I live in a mansion. It has a black-and-white tiled kitchen floor. When I moved in, some tiles had broken edges, leaving irregular divots. I filled them in with tinted glass—green, yellow, orange, blue, white. The colors pop against the black-and-white boundaries, yelling out light.

It isn’t mine, the mansion. I’m the resident faculty adviser for an off-campus house that my college owns. It was built in the 1880s; the college bought it in 1960. About twenty students live here on the second and third floors. My apartment is on one side of the first floor.

I’ve been upstairs only a few times. The first time was about a month after I moved in. That was after the separation. The prior adviser unexpectedly moved out, leaving the space in want of new occupation. Being broken left me in want of new occupation.

The first time I went upstairs was during a storm, because the power was out. The students were playing cards by iPhone-light. They asked me to join them. I was up there a second time after everyone moved out in the summer, and a friend and I were mutually curious about what the place looked like. It looked really nice, with nooks, small alcoves, study spots, side rooms. It blows my mind that this Victorian Gothic masterpiece is essentially a dorm.

Back in my apartment, the kitchen floor staring at me was less majestic. It reflected back the fractures of a twenty-six-year marriage’s end. It was hard to think about; it’s hard to talk about. The cracks in the tiles didn’t help.

It’s somewhat obvious that the apartment was the servants’ quarters a hundred years ago. The butler’s pantry gives it away. It’s about ten by twelve feet, ringed by ten glass-doored cabinets, each with four shelves. I’m currently using three and a half of the forty shelves.

The kitchen is fifteen by fifteen feet, with a mid-century ceramic sink basin in one corner, a stove in another, and the fridge in a third. On the wall beside the fridge is an old doorbell in a glass case with two pointers, an artifact from the servants’ past: one points to front door, the other to auto entrance.

The tiles on the floor are distressed, worn and soft. They look like faux limestone, or vinyl marble. I’d date them to the 1950s, like the sink.

There were a few broken tile corners and edges, leaving some gaps and spaces.

I got it in mind to find stained glass, or pieces of glass, or broken colored tiles. I went to an art store in town and asked, “Do you have broken tiles or mosaic pieces or pieces of glass or I’m not sure what? Something colored and various?” A horn-rimmed-glasses clerk stared me down. “No, no, we wouldn’t have anything like that.” Then he walked back a few aisles to show me something he thought might be close, which was a container of 100 percent exactly what I had been looking for. Either I’m a terrible describer or he was a terrible listener or we maybe met in the middle.

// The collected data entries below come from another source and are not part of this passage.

Values estimated by a neural network for real and hypothetical materials.

| Crystal | Symmetry | Case | Method | Remark | Result |
|---|---|---|---|---|---|
| Si₃MoS₃O₆ | P4mm | point defect Moᵢ, at the allowed chemical potentials that minimize its formation energy | ML-r2SCAN with HSE06 band edges | further charges may be stable | formation energy (E_F = E_g/2) 4.27 eV |
| Ir₅In₇ | P3̄m1 | - | ML-r2SCAN | - | intrinsic resistivity at 300 K 23.0 micro-ohm cm |
| RbLaZnSe₃ | Cmcm | - | ML-r2SCAN+rVV10 | without LO-TO splitting | highest-frequency Γ mode without LO–TO splitting 225 cm-1 |
| AlGaAs₂(110) contacted by GdB₆ | - | - | ML-r2SCAN | - | interface energy 1.01 J/m2 |
| amorphous Zr62Hf32Ba6 oxide | - | - | ML-r2SCAN+rVV10 | a learned potential made the glass | mass density 6.70 g/cm^3 |
| SiGe(110) contacted by PtSn | - | - | ML-r2SCAN | - | interface energy 0.49 J/m2 |
| Na₂Yb(PuO₃)₂F | P1̄ | - | ML-HSE06 | - | estimated electronic band gap 3.24 eV |
| film of I4₁md NbAs(001) on P2₁2₁2₁ Ag₂SiO₃(001) | - | - | ML-r2SCAN+rVV10 | this method failed a lab check | work of separation per unit area 3.12 J/m2 |
| W | Im-3m | dilute S solute | ML-r2SCAN | - | solution enthalpy referenced to the pure solute element 2.77 eV |
| CaRh₂Ga₂(001) surface | I4/mmm | - | ML-RPBE | - | RPBE adsorption energy of Cl -1.91 eV |
| film of Pnma BaCl₂(100) on P4₂/mnm GeO₂(110), lattice match 4 | - | - | ML-r2SCAN+rVV10 | this method failed a lab check | work of separation per unit area 0.81 J/m2 |
| In₀.₆₈₇₅Al₀.₀₆₂₅Ga₀.₂₅As/In₀.₃₁₂₅Al₀.₂₅Ga₀.₄₃₇₅As heterojunction on InAs₀.₅₆₂₅P₀.₄₃₇₅(001) | - | - | ML-HSE06 + spin-orbit coupling | this method failed a lab check | valence band lineup (In₀.₆₈₇₅Al₀.₀₆₂₅Ga₀.₂₅As measured from In₀.₃₁₂₅Al₀.₂₅Ga₀.₄₃₇₅As) -0.04 eV |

I have a faint memory of seeing an article about mending cracks with misshapen mosaic tiles. Guerrilla street artists used potholes and damaged sidewalks as open canvases to be filled in. They replaced something empty and faded with something living and recovered. I came home and dumped out the small box of broken colored pieces of glass onto the floor, sat down on my knees, and arranged them in the empty spaces. I glued each underside with a silicone epoxy I got at Ace Hardware.

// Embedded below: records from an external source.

# Machine-learning estimates for known or invented materials (not simulated directly)

Calculations on LiCoSbMoO6 (C2) with ML-r2SCAN+U yield an average volume per atom of 11.6 Å³ per atom.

Estimates, from a fitted model

For each compound: ML-estimated Debye temperature [K]; ML-estimated thermal conductivity [W/(m K)]; ML-estimated bulk modulus [gigapascals]; ML-estimated formation enthalpy per atom [eV/atom]
Li0.88Nb3O0.6N3.4 | 460 14 230 -1.37
TaTe2Rh [Pmna] | 160 2.8 50 -0.49
AsAu0.6CaCu0.4 [P63/mmc] | 250 1.8 63 -0.84
CeAgPb intermetallic | 200 1.6 60 -0.47
Al3BaSr intermetallic | 290 13 40 -0.30
Nd2CoB10 (neodymium cobalt boride) | 740 20 190 -0.54
SrIn5 intermetallic | 170 18 39 -0.30
AlCoO2 (aluminum cobalt oxide) | 690 27 200 -2.40
Cr2Se2O7 | 430 3.5 76 -1.55
LaPSe | 290 1.8 72 -1.70
Pr2Rh3As4 | 280 6.3 110 -1.03
MgS0.1Pd1.15Sb | 270 23 90 -0.66
As2BeCaMn | 310 3.5 54 -0.76
YMo2Si2C | 450 15 170 -0.54
Sc2B6Au | 720 38 200 -0.74
Sr2Mn2CuP2S2 | 310 2.1 61 -1.19
Cs0.94K0.06Fe2Se3 (cesium potassium iron selenide) | 170 1.7 18 -0.75
Bi2SeO6 | 280 1.5 90 -1.11
PrZnPd | 200 12 77 -0.69
NdSi2Mo2C | 420 15 160 -0.51
Nb0.72Rh0.28B2 (niobium rhodium boride) [P6/mmm] | 700 33 260 -0.65
Sr0.985Ba0.007FeO2.91 (strontium barium iron oxide) | 500 5.7 140 -2.29
MoPd2Cl (molybdenum palladium chloride) [Cmcm] | 250 10 110 -0.39
ErHfB3 (erbium hafnium boride) | 560 39 190 -0.90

ML-r2SCAN meta-GGA gives SrZnO2 (Pnma) a hole mass of 2.24 m_e. ML-r2SCAN meta-GGA predicts that PaMg₂Tl₃S₆ (P2₁/m) has a hole mass of 0.79 m_e. ML-r2SCAN+rVV10 gives Be₃U₃RaCs₃Se₁₁ (C2) a hole mass of 8.5 m_e. an ML model of a calculation of effective masses (r2SCAN on HSE06's structure, without spin-orbit coupling) predicts that InNa₂BS₄ (Pc) has a mean hole mass of 1.64 mₑ. ML-r2SCAN+rVV10 gives C₁₀H₁₂MnN₂O₈S₂ (P2₁/c) a hole mass of 16.1 m_e. ML-r2SCAN+rVV10 predicts that AlGaCdSe₃O (P1) has a hole mass of 1.03 m_e. ML-r2SCAN+U+rVV10 predicts that IrSr₂Cl₆ (P2₁/c) has a hole mass of 9.4 m_e. ML-r2SCAN+rVV10 predicts that Pd₂SeN₄O₃ (I4/mcm) has a hole mass of 1.84 m_e.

The first space I worked on was the entry to the kitchen. It is a random assortment of different colors. For the next, on the other side, I tried to make it look like a landscape, like a cloud hovering over green reeds and blue water. Except I spaced out, and the clouds (white glass) are in the middle. Which looks just as good.

I needed repair. It’s been exhausting, with so much broken. The colors contrast haphazardly with the black and white. Small healing shocks of color stand out against dull chromatic squares. Recovery is a kind of improvement; repair is a kind of solace.